The company has to publicly share the details of anchor investors before opening the issue. This information is displayed in the BSE Notices and NSE Circulars one day prior to the IPO launch date.
Also Read: A Woman's Guide To Investing In IPOs
What is the role of anchor investors?
Anchor investors play a crucial role in IPOs. Here are some important things to know in this regard:
- While retail investors can always check broker reports to gauge the potential of the issuing company, anchor investors offer a more professional and in-depth understanding of the IPO.
- These investors are the initial investors of the IPO. As a result, they confirm the IPO’s authenticity and make it more appealing to the public.

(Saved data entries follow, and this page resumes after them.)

DFT results

Task: estimate the HSE06-D3//r²SCAN+rVV10 result for MeCHO adsorbed on hydroxylated anatase TiO2(001), with 4.7 terminal OH per nm² (not dissociated, surface concentration 0.78E14 cm-2) (remark: not checked against measurements; the real surface's reconstruction is left out; at best metastable, as a reacted form is lower in r2SCAN+rVV10).
Answer: E_ads (negative for stable adsorption) -0.66 eV

Q: What does rev-vdW-DF2 give for H2 on W(110) (remark: this method missed its lab check)?
A: The adsorption energy (negative values indicate binding) is -0.43 eV.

First-principles data

| Compound | Space group | Theory | Result |
|---|---|---|---|
| Rb2OsO4 | Cmc21, no. 36 | r²SCAN | magnetization M 0.00 Bohr magnetons per atom |
| NaAgCrO4 | I-4, no. 82 | GGA-PBE | density 3.25 g/cm3; cohesive energy per atom 4.40 eV/atom |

- As their name suggests, these investors act like anchors, covering the gap between the issuing company and the public. A list of well-known anchor investors can increase the demand for an IPO.
- They also help in improving the price discovery of the IPO.
Also Read: Different types of IPO investors
To sum it up
Now that the anchor investor meaning is clear, do check the list of anchor investors before you invest in an IPO. This can help you make better investment decisions.